Synthesis and characterization of azo cross-linked polymer as a new catalyst for the production of hydrogen gas by methanolysis of NaBH4

The intensive use of fossil fuels has profound impacts on all ecosystems, primarily contributing to global warming through greenhouse gas emissions. To mitigate these impacts, alternative energy sources like hydrogen are crucial. In this study, azo cross-linked polymer with 4-aminophenyl sulfone and resorcinol were synthesized by a green synthesis method. The polymer was extensively characterized by Fourier-transform infrared spectroscopy, Brunner-Emmett-Teller analysis, thermogravimetric analysis, and scanning electron microscopy-energy dispersive x-ray spectroscopy analyses.

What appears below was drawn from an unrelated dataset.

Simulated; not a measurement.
{"formula": "Ba4AgBi8", "space_group": "Pmm2", "property": "electric field gradients and quadrupole couplings", "method": {"name": "r²SCAN+rVV10", "program": "dft", "known_error": "In our tests on 74 crystals, 83 quadrupole couplings of various elements lay typically 10% from the measured ones, and within 25% four times in five, though small ones can be far off."}, "notes": ["The gradients are for atoms at rest. Vzz is the tensor's principal value of largest size. A coupling is the size of eQVzz/h, for the isotope's tabulated quadrupole moment Q (Stone, IAEA, INDC(NDS)-0833, 2021, and for Bi arXiv:2503.19488). A site's number counts its element's sites in the structure's order. The gradients are calculated with harder PAW data than usual, which can change the gradients at elements other than Bi by about a tenth.", "Spin–orbit coupling is left out, which can move the gradients at and beside Bi. In our tests it moved some heavy elements' by next to nothing, and Bi's in Bi₂Se₃ by over half."], "caution": "Some of these results are doubtful; see the notes after them.", "values": {"sites": {"Ba1": {"Vzz_1e21_V_per_m2": -3.17, "asymmetry": 0.5, "isotope": "137Ba", "quadrupole_coupling_size_MHz": 18.1, "highest_NQR_line_MHz": 9.42}, "Ba2": {"Vzz_1e21_V_per_m2": -0.66, "asymmetry": 0.31, "isotope": "137Ba", "quadrupole_coupling_size_MHz": 3.78, "highest_NQR_line_MHz": 1.92}, "Ba3": {"Vzz_1e21_V_per_m2": 0.77, "asymmetry": 0.74, "isotope": "137Ba", "quadrupole_coupling_size_MHz": 4.39, "highest_NQR_line_MHz": 2.39}, "Ba4": {"Vzz_1e21_V_per_m2": -2.0, "asymmetry": 0.33, "isotope": "137Ba", "quadrupole_coupling_size_MHz": 11.4, "highest_NQR_line_MHz": 5.8}, "Ag": {"Vzz_1e21_V_per_m2": -2.25, "asymmetry": 0.69}, "Bi1": {"Vzz_1e21_V_per_m2": -68.9, "asymmetry": 0.07, "Vzz_axis": "along c", "isotope": "209Bi", "quadrupole_coupling_size_MHz": 703, "highest_NQR_line_MHz": 117}, "Bi2": {"Vzz_1e21_V_per_m2": -72.8, "asymmetry": 0.41, "Vzz_axis": "along b", "isotope": "209Bi", "quadrupole_coupling_size_MHz": 743, "highest_NQR_line_MHz": 122}, "Bi3": {"Vzz_1e21_V_per_m2": -107, "asymmetry": 0.07, "Vzz_axis": "along b", "isotope": "209Bi", "quadrupole_coupling_size_MHz": 1095, "highest_NQR_line_MHz": 182}, "Bi4": {"Vzz_1e21_V_per_m2": -79.9, "asymmetry": 0.28, "Vzz_axis": "along c", "isotope": "209Bi", "quadrupole_coupling_size_MHz": 815, "highest_NQR_line_MHz": 135}, "Bi5": {"Vzz_1e21_V_per_m2": -130, "asymmetry": 0.2, "Vzz_axis": "along b", "isotope": "209Bi", "quadrupole_coupling_size_MHz": 1324, "highest_NQR_line_MHz": 220}, "Bi6": {"Vzz_1e21_V_per_m2": -70.6, "asymmetry": 0.42, "Vzz_axis": "along c", "isotope": "209Bi", "quadrupole_coupling_size_MHz": 721, "highest_NQR_line_MHz": 118}, "Bi7": {"Vzz_1e21_V_per_m2": -90.7, "asymmetry": 0.04, "Vzz_axis": "along b", "isotope": "209Bi", "quadrupole_coupling_size_MHz": 926, "highest_NQR_line_MHz": 154}, "Bi8": {"Vzz_1e21_V_per_m2": -85.7, "asymmetry": 0.1, "Vzz_axis": "along c", "isotope": "209Bi", "quadrupole_coupling_size_MHz": 875, "highest_NQR_line_MHz": 146}}}, "structure": {"cell": {"a": 4.718, "b": 5.146, "c": 18.866}, "sites": [["Ba", "1a", 0, 0, 0], ["Ba", "1b", 0, 0.5, 0.4845], ["Ba", "1c", 0.5, 0, 0.2022], ["Ba", "1d", 0.5, 0.5, 0.6971], ["Ag", "1a", 0, 0, 0.7706], ["Bi", "1a", 0, 0, 0.3509], ["Bi", "1a", 0, 0, 0.6227], ["Bi", "1b", 0, 0.5, 0.1585], ["Bi", "1b", 0, 0.5, 0.8541], ["Bi", "1c", 0.5, 0, 0.5136], ["Bi", "1c", 0.5, 0, 0.8551], ["Bi", "1d", 0.5, 0.5, 0.0499], ["Bi", "1d", 0.5, 0.5, 0.3376]], "relaxed_in": "r²SCAN+rVV10", "starting_structure": "a calculated one from the Alexandria database"}, "ground_state": {"method": "r²SCAN+rVV10", "program": "dft", "energy_above_hull_meV_per_atom": 44, "magnetic_order": "none"}, "notes_on_the_results": {"notes": ["By Löwdin's projections, Bi3's p orbital along the axis of Vzz holds 1.40 electrons, and the two across it 0.94 each on average; Bi5's p orbital along the axis of Vzz holds 1.41 electrons, and the two across it 0.88 each on average; Bi7's p orbital along the axis of Vzz holds 1.40 electrons, and the two across it 1.00 each on average. These counts move charge from anions to cations, so they compare only between sites with like neighbours, and to about 0.03 electron. In our tests such counts followed large changes of a gradient, but not always those of about 10%.", "At Ba1, Ba2, Ba3, Ba4 and Ag, a coarser mesh of k-points may change the gradient by up to a quarter, or by 0.04 × 10²¹ V/m² where it is small.", "The remaining notes are on the crystal's structure and ground state.", "Spin–orbit coupling takes the ground state's density of states at the Fermi level from 0.30 to 0.37 per eV per atom."]}, "run_times": {"this_property": ["r²SCAN+rVV10 single point with electric field gradients, 2 runs (13 atoms, 800 eV cutoff): 80 s (196 k-points) and 2.1 min (462 k-points) on 16 vCPUs (AMD EPYC).", "r²SCAN+rVV10 single point (13 atoms, 196 k-points): 35 s on 16 vCPUs (AMD EPYC).", "Together these used 65 vCPU-minutes."]}}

Subsequently, the catalytic performance of the polymer in hydrogen production from NaBH4 via methanolysis was investigated. At this stage, the parameters affecting hydrogen production (catalyst and NaBH4 amounts, MeOH volume and temperature) were systematically studied to determine optimum conditions. The maximum HGR values of the polymer was 13,100 and 27,000 mL min(-1) g(cat)(-1) at 30 and 60 degrees C, respectively and its activation energy was 10.45 kJ mol(-1). After optimization, the reusability of azo polymer was tested with 5 cycles. The theoretical volume of hydrogen was produced in all 5 cycles. But with each cycle, the hydrogen production time increased. The main purpose of this study was to demonstrate novel azo-linked polymers with high catalytic activity in hydrogen production. The results revealed significant potential of the polymer for hydrogen generation. Overall, this research highlights the promising role of azo cross-linked polymers as effective catalysts for hydrogen production, offering new perspectives and pathways towards sustainable energy solutions.